I went on to wonder if people would spend ages wondering what it meant and why I carried the word around with me. Or if they did figure it out, would they go and watch the film and read into it?
And that, dear reader, is how my head works sometimes.
February 16th, 2006 at 3:28 pm
Serenity would be the woman you were seeing secretly.
Or a porn star.
In jubblymelons.dot.com
I like your lists. Never cut down on them! It’s bad for your err… health.
February 16th, 2006 at 4:16 pm
You just made a list .. of lists.
SERENITY NOW!
( I guess you gotta be a Seinfeld fan for that one )
February 16th, 2006 at 6:01 pm
If my bus crashed everyone would know that I needed to check the expiration date on my condoms…
February 16th, 2006 at 6:06 pm
beautiful! these sorts of things are important thoughts
as for the film, it’s not bad–a bit emotionally manipulative, but decent sci fi.
February 16th, 2006 at 7:54 pm
Leems, your bus will never crash. The wheels might fall off on occasion but no crashes!
February 16th, 2006 at 10:00 pm
A woman’s name… I like it. It adds another dimension.
And Sooz, you know when you say “dot com”, you don’t actually have to type in “.dot.com”? The dots are already there for you. Like that one. Oh, or that - or this one coming up right here.
February 17th, 2006 at 2:52 am
I’d say b.asterisk.ugger but I’m scared to!
Brain engaged is too much like commitment to me.

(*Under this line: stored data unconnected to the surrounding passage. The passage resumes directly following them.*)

formula & space group & case & theory & remark & result \\
\hline
HfPt2 & I4/mmm & (101) surface, 12.7 Å film & optB88-vdW & - & work function 5.04 eV \\
B3Si & Imma & Fe_{B} defect (site 2 of 4), 1 in 48 & DFT-PBEsol & doubtful: the cell isn't fully relaxed & net μ_spin per cell 1 Bohr magnetons; maximum spin magnetic moment on a single atom 0.609 Bohr magnetons \\
ordered SrS0.25Se0.75 & P2/c & neutral V_{Sr} defect (next to 2 S and 4 Se), 32-atom cell & DD-PBE0 & - & calculated energy gap between occupied and unoccupied states 0.000 eV \\
Ba2PtPdGa6 & R-3m & - & hybrid DFT (HSE06) & - & electronic density of states near the Fermi level (within about 0.2 eV) 0.181 states/eV per atom \\
Ta3Ru4Cu & Pmmm & neutral B interstitial, 32-atom cell & DFT-PBEsol & - & electronic density of states near the Fermi level (within about 0.4 eV) 0.533 states/eV per atom \\
Au2SiSb5Se6 & Cm & far pair & BEEF-vdW & doubtful: it includes the strain energy of another functional's geometry & pair interaction energy E_int (negative values indicate attraction) 0.124 eV \\
KH2CoPO5 & Pmn2_1 & neutral P_{Co} defect, 40-atom cell & PBEsol+U & - & net μ_spin per cell 8 Bohr magnetons; maximum spin magnetic moment on a single atom 2.570 Bohr magnetons \\
Hf3C2N & P-3m1 & (10-10) surface, 11.2 Å film & PET-OMAD-S (machine-learned potential) & - & surface energy 3.95 J/m2 \\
Formula	Symmetry	Case	Theory	Remark	Result
Ni$_{3}$Pd$_{3}$FeMn	P$\bar{4}$m2, tetragonal	-	r2SCAN	-	average DOS within approximately ±0.2 eV of the Fermi level 0.470 states/eV per atom; spin polarization around the Fermi energy -45.26 %; maximum site-projected spin moment 3.959 Bohr magnetons
Sn$_{8}$CuAu	C222, orthorhombic	under +1.5% shear between [100] and [001]	r2SCAN	doubtful	average DOS within approximately ±0.2 eV of the Fermi level 0.414 states/eV per atom
Ti$_{4}$C$_{3}$	R$\bar{3}$m, rhombohedral	-	PBE	-	average DOS within approximately ±0.2 eV of the Fermi level 0.777 states/eV per atom
V$_{2}$TiWSi$_{4}$	Pmm2, orthorhombic	(100)-plane biaxial strain: -2.25%, cell clamped out of plane	WC	-	average DOS within approximately ±0.2 eV of the Fermi level 0.449 states/eV per atom
PtNi3Ge2Si2	P4mm	-	PBEsol	-	average DOS within approximately ±0.2 eV of the Fermi level 0.327 states/eV per atom
Ag$_{2}$Au$_{5}$	R$\bar{3}$m, rhombohedral	biaxially strained by -1.5% in the (0001) plane	r²SCAN+rVV10	-	average DOS within approximately ±0.2 eV of the Fermi level 0.262 states/eV per atom
ordered Ge$_{0.2}$Si$_{0.8}$C	R3m, rhombohedral	at a pressure of 1.5 GPa	LDA	-	average DOS within approximately ±0.2 eV of the Fermi level 0.161 states/eV per atom
nickeline (NiAs)	P63/mmc	-2.4% biaxial strain in the (0001) plane, other dimensions held	RPBE+SOC	-	average DOS within approximately ±0.2 eV of the Fermi level 0.516 states/eV per atom
NiIrRu$_{2}$	Pmm2, orthorhombic	+0.5% uniaxial strain parallel to [100]	AM05	-	average DOS within approximately ±0.2 eV of the Fermi level 1.190 states/eV per atom; average Fermi velocity 3.096 10⁵ m/s
BaCaNb2O6	P4/mmm	+2.25% uniaxial strain along [100]	AM05	-	average DOS within approximately ±0.2 eV of the Fermi level 0.240 states/eV per atom
breithauptite (NiSb)	-	-	PBEsol+SOC	-	average DOS within approximately ±0.2 eV of the Fermi level 0.508 states/eV per atom; average Fermi velocity 5.945 10⁵ m/s
TaNbCN	P3m1	-	WC	-	average DOS within approximately ±0.2 eV of the Fermi level 0.519 states/eV per atom; average Fermi velocity 3.670 10⁵ m/s
ordered Ta$_{0.5}$Nb$_{0.5}$	Cmmm, orthorhombic	-	LDA	-	average DOS within approximately ±0.2 eV of the Fermi level 1.353 states/eV per atom; average Fermi velocity 5.571 10⁵ m/s
WNbS$_{2}$Se$_{2}$	P$\bar{6}$m2, hexagonal	at a pressure of 0.5 GPa	PBE+D3(BJ)	-	average DOS within approximately ±0.2 eV of the Fermi level 0.475 states/eV per atom
WHfSe$_{5}$	I4mm, tetragonal	at a pressure of 1 GPa	PBEsol	-	average DOS within approximately ±0.2 eV of the Fermi level 0.571 states/eV per atom
CuCaP	P6$_{3}$/mmc, hexagonal	constrained to the SrCuP lattice	rev-vdW-DF2	-	average DOS within approximately ±0.2 eV of the Fermi level 0.125 states/eV per atom
Mn$_{3}$RuN	C2, monoclinic	-	PBE	not the ground state; doubtful	average DOS within approximately ±0.2 eV of the Fermi level 1.025 states/eV per atom; spin polarization around the Fermi energy 9.44 %; maximum site-projected spin moment 2.049 Bohr magnetons
γ-Nb$_{4}$N$_{3}$	I4/mmm, tetragonal	biaxially strained by +3% in the (100) plane	PBE	-	average DOS within approximately ±0.2 eV of the Fermi level 0.434 states/eV per atom
NiCoFe$_{2}$	R$\bar{3}$m, rhombohedral	-	LAK	-	average DOS within approximately ±0.2 eV of the Fermi level 0.808 states/eV per atom; average Fermi velocity 3.461 10⁵ m/s; spin polarization around the Fermi energy -71.57 %; maximum site-projected spin moment 2.860 Bohr magnetons
hcp La	P63/mmc	-2.4% uniaxial strain along [11-20]	r²SCAN+D3(BJ)	-	average DOS within approximately ±0.2 eV of the Fermi level 1.791 states/eV per atom; average Fermi velocity 3.673 10⁵ m/s; strain energy per atom 2.562 meV per atom; tension-positive uniaxial stress -0.844 GPa
Ta$_{2}$NbHf$_{2}$C$_{5}$	Imm2, orthorhombic	-	PBEsol	-	average DOS within approximately ±0.2 eV of the Fermi level 0.309 states/eV per atom
InBSb$_{2}$	P3m1, trigonal	-	PBEsol	-	average DOS within approximately ±0.2 eV of the Fermi level 0.246 states/eV per atom; average Fermi velocity 5.041 10⁵ m/s
Zr$_{3}$LaSi$_{4}$	Pm, monoclinic	biaxially strained by -2.25% in the (001) plane	PBEsol	-	average DOS within approximately ±0.2 eV of the Fermi level 0.440 states/eV per atom
NbSSe	R3m, rhombohedral	biaxially strained by +0.8% in the (0001) plane	LDA	-	average DOS within approximately ±0.2 eV of the Fermi level 0.915 states/eV per atom; average Fermi velocity 2.268 10⁵ m/s
Hg$_{2}$La	P6/mmm, hexagonal	-	revPBE+D3(BJ)	-	average DOS within approximately ±0.2 eV of the Fermi level 0.670 states/eV per atom; average Fermi velocity 5.736 10⁵ m/s
InTi	P4/mmm, tetragonal	-	rSCAN	-	average DOS within approximately ±0.2 eV of the Fermi level 0.712 states/eV per atom; average Fermi velocity 4.003 10⁵ m/s
NbS$_{2}$	P$\bar{3}$m1, trigonal	-	PBE+D2	-	average DOS within approximately ±0.2 eV of the Fermi level 0.589 states/eV per atom; average Fermi velocity 4.487 10⁵ m/s
Cu$_{7}$Ni	Cmmm, orthorhombic	at a pressure of 12 GPa	PBE	-	average DOS within approximately ±0.2 eV of the Fermi level 0.361 states/eV per atom
Sn$_{2}$Ag$_{3}$Cu$_{3}$	Pmm2, orthorhombic	biaxially strained by +1% in the (001) plane	PBEsol	-	average DOS within approximately ±0.2 eV of the Fermi level 0.263 states/eV per atom; average of the two in-plane principal stresses (tension taken as positive) 1.113 GPa
PdSc$_{2}$O$_{3}$S	P$\bar{6}$m2, hexagonal	constrained to the Sc$_{2}$CuO$_{3}$S lattice	PBEsol	-	average DOS within approximately ±0.2 eV of the Fermi level 0.405 states/eV per atom
HgLi$_{3}$	Fm$\bar{3}$m, cubic	biaxially strained by +1.6% in the (110) plane	PBEsol	-	average DOS within approximately ±0.2 eV of the Fermi level 0.418 states/eV per atom; average Fermi velocity 7.916 10⁵ m/s; strain energy per atom 1.130 meV per atom; average of the two in-plane principal stresses (tension taken as positive) 0.765 GPa
HfVB2	Pmn21	+2.25% shear strain between [001] and [010]	PBE	-	average DOS within approximately ±0.2 eV of the Fermi level 0.416 states/eV per atom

You’re just trying to distract us from the jubblymelons you got caught with aren’t you? lol!
February 17th, 2006 at 7:11 am
I’m STILL waiting for a copy of that jpg.
February 17th, 2006 at 2:06 pm
IT WASN’T ME. My phone said I downloaded expensive jaypegs.
But I didn’t! You’re supposed to be on my side.
February 19th, 2006 at 10:43 pm
RIght. I AM on yourside. But I’d be MORE on your side if you’d send me that jubblymelons.jpp.;)
February 20th, 2006 at 3:54 pm
To-do lists are pretty darn industrious. I only have probably-think-about-to-do lists.